Wednesday, March 25, 2015

Judas

    I have been trying to finish a couple of books on my reading list, and in doing so, I was able to finish Twelve Ordinary Men by John MacArthur, a book I'd started on a long plane flight, then forgot about after I got home. It is a very good book about each of the disciples, but my favorite chapter to read was the one on Judas Iscariot.

    After reading the chapter on Judas, it made me reflect on several thoughts from MacArthur and several that just popped into my head randomly that tie into the story of Judas. That's what I'll be writing about today.

    When was the last time you met somebody named Judas? Having a hard time remembering anybody? While I have met dozens of people with Bible names (Joshua, Judah, Sarah, John, Jonathan, Peter, James, Nathan, Abigail, etc.), I have yet to meet a Judas. Why?

    Judas succeeded in becoming the mental image that comes to mind at the word "betrayal" or "traitor". All of us have heard a person referred to as a "Judas". He was so much the epitome of a traitor that our culture now uses his name as synonymous with the word "traitor".

    Judas was the master deceiver, a hypocrite of the highest order. Imagine living with eleven men for three years, deceiving them so adeptly that even when Jesus pinpoints Judas as the betrayer, the disciples think he must have meant something different (Jn. 13:26-29)! Judas had so masterfully masked his true heart that men he ate, slept, walked, preached, and lived with couldn't recognize him for who he really was even when pointed at!

    Think about the opportunity Judas had! The opportunity to walk with Jesus, to hear nearly every word Jesus said, to travel with him, to sit in on the heart to heart talks that Jesus had with his disciples! Yet all these things, all these great things Judas had the opportunity to see and hear, were not enough to persuade Judas to be a heart follower of Christ.

    My warning to all of us as Christians today is that we not imitate Judas in his masterful hypocrisy. It is such a temptation to walk into church as the "good" Christian, the one with the answers, with the enlightened spiritual state, the one with the knowledge, and yet miss Christ. The grave and awful truth is that it is 100 percent possible to know every fact in the world about God and about Jesus, yet still burn in hell for eternity.

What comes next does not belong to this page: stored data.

* Ni2SeS (Cmm2), neutral Ni vacancy, Ni-rich: ML-r2SCAN defect formation energy 0.83 eV
* tetragonal AsCaPPd2 (I4mm), (103) slab: ML-PBEsol work function 4.02 eV
* tetragonal B6Ir9Mn12Pa3Ti (P4/mmm): ML-r2SCAN shear modulus 103 GPa
* Rb3GePSe7 (P-1), F on Se's site, in the growth that favours it most: ML-r2SCAN+rVV10 with HSE06 band edges (remark: further charges may be stable) formation energy with Fermi level in mid gap 1.09 eV
* tetragonal Cd4Se3Te (I-42m), (101) slab: an ML model of the study of adsorption in HSE06+D4 (starting from r2SCAN's structures) adsorption energy of H by HSE06+D4 1.22 eV
* I dissolved in Co (hcp) at 600 K: ML-r2SCAN free energy of segregation to grain boundaries -1.16 eV
* I4/mmm In(001) on Pm-3m SrTiO3(110): ML-r2SCAN+rVV10 with HSE06 band edges (remark: this method failed a lab check) electron barrier 0.17 eV
* MgZnO2 (P3m1), interstitial Cu: an ML model of the study of a defect (r2SCAN, against HSE06's band edges, with one trapped carrier's self-interaction removed) (remark: further charges may be stable) defect's formation energy in mid-gap, under the growth that favours it 2.21 eV
* triclinic C11H9N3O (P-1), (10-2) slab: an ML model of the study of adsorption in HSE06 (starting from r2SCAN's structures) adsorption energy of H by HSE06 0.40 eV
* SrMg2Bi2 (P-3m1), C on Bi's site: ML-r2SCAN+rVV10 with HSE06 band edges (remark: further charges may be stable) transition level above valence band (0/-1) 0.01 eV
* triclinic C16H17ClN4OS (P-1): ML-r2SCAN+rVV10 mean electron mass 7.2 electron masses
* Cmcm KCuO2(110) on Pmn21 AgCd2GaS4(110): ML-r2SCAN+rVV10 (remark: this method failed a lab check) work of separation 0.43 J/m²
* tetragonal CaIr2Pt (P4/mmm), (212) slab: ML-PBEsol work function 3.67 eV
* Cs2CeP2 (P-3m1), (0001) surface: ML-r2SCAN+rVV10 ionization potential 1.47 eV
* amorphous Si45Ge21B18Pb16 oxide: ML-r2SCAN+rVV10 (remark: a learned potential made the glass) Young's modulus 44.4 GPa
* triclinic LiMgNa2O5Ta (P-1), at 300 K: ML-r2SCAN isotopically pure lattice thermal conductivity 3.8 W/(m K)
* amorphous La89Al11 oxide: ML-r2SCAN+rVV10 (remark: a learned potential made the glass) density 6.00 g/cm³
* monoclinic Cs2LaNp3O12 (C2/m): ML-HSE06 predicted band gap 2.67 eV
* SrZr0.75Ti0.25O3/PbHfO3 on Sr0.5Pb0.5Sn0.25Ti0.75O3(001): an ML model of a dielectric-dependent hybrid + spin-orbit coupling (remark: this method failed a lab check) hole barrier from the first layer into the second -1.13 eV
* In32TeSe32S15 (Imm2): ML-HSEsol predicted band gap 1.77 eV
* tetragonal Be3O21Pb6Si2Ti4 (P-42_1m): ML-r2SCAN mean lattice thermal conductivity with one isotope of each element at 300 K by the Boltzmann equation in r2SCAN 1.38 W/(m K)
* crystalline Hf3TaC4 on amorphous ZrO2, interfacial oxygen 2 nm⁻²: ML-r2SCAN (remark: a learned potential made the glass; this method failed a lab check) effective work function 4.65 eV
* monoclinic La6NNi2 (C2/m): ML-r2SCAN+D4 bulk modulus 34.2 GPa
* cubic magnesium selenide (F-43m), Mg and Se on each other's sites, charge: 0: ML-r2SCAN+rVV10 energy to exchange two nearby atoms 8.50 eV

Within ML-r2SCAN meta-GGA, Ca3Ni7Ga4 in C2/m, No. 12 is found to have a free-carrier plasma frequency of 3.18 eV.
Within ML-r2SCAN meta-GGA, Pd6Ag3Ge in P2_1/m, No. 11 is found to have a free-carrier plasma frequency of 4.09 eV.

# Values estimated by a neural network for real and hypothetical materials

Compound & Space group & Case & Method & Remark & Result \\
\hline
amorphous Ge22As19Se59 & - & - & ML-r²SCAN+rVV10 & a learned potential made the glass & energy of formation -0.1 eV/atom \\
tetragonal LaBiOS2 & - & - & ML-r2SCAN & without LO-TO splitting & ω_max(Γ) 489 1/cm \\
rhombohedral C4 Cd3 Zr7 & R-3m, #166 & - & ML-r2SCAN & - & bulk resistivity at room temperature 36 uOhm cm \\
KTa0.25Nb0.75O3/K0.5Ag0.5TaO3 heterostructure, pseudomorphic on KNbO3(001) & - & - & an ML model of a dielectric-dependent hybrid + SOC & this method failed a lab check & CBM of K0.5Ag0.5TaO3 relative to KTa0.25Nb0.75O3 0.7 eV \\
amorphous Si0.82Al0.18OxNy (N/(N+O) = 0.9) & - & - & ML-r²SCAN+rVV10 & a learned potential made the glass & energy of formation -1.3 eV/atom \\
La2Zr2As2CN & P-3m1 & - & ML-HSE06 & - & estimated electronic band gap 0.0 eV \\
hexagonal O1 Sc1 Zr2 & P63/mmc, #194 & - & ML-PBEsol & - & shear modulus μ 66 GPa \\
rhombohedral La6 O12 Sc1 & R-3, #148 & neutral O vacancy defect, O-rich regime & ML-r2SCAN & - & defect formation energy -0.4 eV \\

Properties predicted by machine learning for known or invented materials.

Calculations on TmRh2Ge2 (space group I4/mmm) with ML-r²SCAN yield a shear modulus of 69 GPa.
With ML-r²SCAN+rVV10 with HSE06 band edges, we obtain for a vacancy on the tellurium sublattice in Zn2InGaAg2Te6 (space group P-1) (remark: further charges may be stable) a transition level above valence band (0/-1) of 0.99 eV.
With an ML model of a dielectric-dependent hybrid+SOC, we obtain for the Sr0.5Ca0.5Hf0.75Sn0.25O3/SrSnO3 interface, (001) orientation, at the in-plane lattice constant of CaHfO3 (remark: this method failed a lab check) an electron barrier from the first layer into the second of -2.46 eV.
With ML-r²SCAN, we obtain for LaYAl3 (space group Pc) a plasma frequency of 2.11 eV.
Calculations on Hf2NiMnAg2Al2 (space group P-4m2) with ML-r²SCAN yield a shear modulus of 47.1 GPa.
Calculations on Ti16OsC8As7 (space group P-6m2) with ML-r²SCAN yield a bulk modulus of 187 GPa.
Calculations on CrNb2Se6 (space group C2/m) with ML-r²SCAN yield a formation energy of -0.88 eV per atom.
With ML-r²SCAN+rVV10, we obtain for 2L-NbOsS4 (remark: this method failed a lab check) a work of separation of 0.370 J/m².
With ML-r²SCAN with HSE06 band edges, we obtain for a niobium substitutional on thorium in ekanite (Ca2ThSi8O20) (remark: further charges may be stable) a transition level above valence band (0/-1) of 6.16 eV.
With ML-r²SCAN with hybrid band edges, we obtain for a Mg0.7Hf0.3O1.3/Si gate stack (remark: a learned potential made the glass; this method failed a lab check) an electron barrier of 1.55 eV.
Calculations on antisite gallium on the arsenic sublattice in GaAl2As3 (space group Cmc2_1) (in the growth regime where the defect forms most readily) with ML-r²SCAN+rVV10 with HSE06 band edges (remark: further charges may be stable) yield a formation energy with Fermi level in mid gap of 1.96 eV.
Calculations on the NbIr3/In2AsP(001) metal-semiconductor junction with ML-r²SCAN yield an interface energy of 1.08 J/m².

# Surrogate-model predictions for known or invented materials

[ML-r²SCAN] Pt (space group Fm-3m), single tungsten impurity atom: heat of solution from its element = -1.91 eV
[ML-r2SCAN with HSE06 band edges] wadeite (K2ZrSi3O9), Nb dopant on a Zr site (Nb(Zr)) (remark: further charges may be stable): transition level above valence band (0/-1) = 5.61 eV
[ML-r2SCAN+rVV10] amorphous Ta75Cu25 at 2.310 g/cm³ (remark: a learned potential made the glass): Young's modulus = 148 GPa
[ML-HSE06+SOC] HgMgSe (50% Hg)–Cd0.1875Mg0.8125Se0.9375Te0.0625 heterointerface on a (001) InP substrate (remark: this method failed a lab check): hole barrier from the first layer into the second = 0.37 eV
Estimates from a network trained on simulations for possibly hypothetical materials (not calculations):

| crystal | symmetry | theory | result |
|---|---|---|---|
| Al5AgS8 | P-4, #81 | ML-r²SCAN | isotopically pure average lattice thermal conductivity at 300 K (r2SCAN, BTE) 3.6 W/(m·K) |
| Ga2Ge(102) slab | I4/mmm, #139 | ML-r²SCAN | vacuum work function 4.31 eV |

    Judas knew more head knowledge about the intimate details of Jesus than I will probably ever know. Judas ate with Him, slept with Him, talked face to face with Him, went places with Him, and preached about Him. Yet Judas never knew the man he did all these things with.

    Jesus teaches that it is quite possible for us to keep up the front, perform all the right actions, even going above and beyond, in His name, and still never know Him, and have Him not to know us (Matt. 7: 21-23). If any man every put on a convincing front, it was Judas. Here was a man so convincing in his acting righteous, that the other disciples apparently elected him as the most trustworthy of them all (Jn. 12:6)! They chose him to keep the money bag.

    I think this is a warning for all of us to heed. What other people think and say about you says very little about your true spiritual state. We can all keep up an act at church. We can all keep up the spiritual act around our Christian friends.

    But what saddens me more than anything else is that the number that Jesus claims He will be forced to say on judgment day that He never knew will be no small number. It will be "many". Probably people I know, people I've met, maybe even people I've swapped a few "Christian" sentences with. But they never actually knew Christ. They could walk and walk and talk the talk, but they never knew Him.

    When we come together, let's not play the super-spiritual, got-it-all together guy. Let's not come only with all the information, all the facts, the knowledge and the numbers, but let's actually come to know Jesus Christ, to understand His character, to listen to His voice, and to genuinely, whole-heartedly love Him.

    What did Jesus teach was the greatest commandment? Was it that we must know the five points of Calvinism and why we believe each one? Was it that we must be able to name all the items in the tabernacle and the symbolism behind them? Or was it just to simply love God with everything in us, and then turn, and show that love to our neighbor and our enemies? Gather all the knowledge you can, on spiritual matters or otherwise, but that knowledge is not what saves you. It is a Person that saves you.

    Please, please, don't turn Christianity into a mere pursuit of knowledge. Judas, for all his knowledge and even preaching, betrayed God with a kiss. Knowledge is great, and please, learn all you can about Christ. But don't lower Christianity to a mere intellectual pursuit. Don't convince yourself you are saved because everyone else thinks you are and tells you that you are. Don't pour your energy into keeping up the facade of the spiritual, factual, knowledgeable Christian, but instead pour your energy into that relationship with Christ. Know Him. Listen to Him. Abide with Him.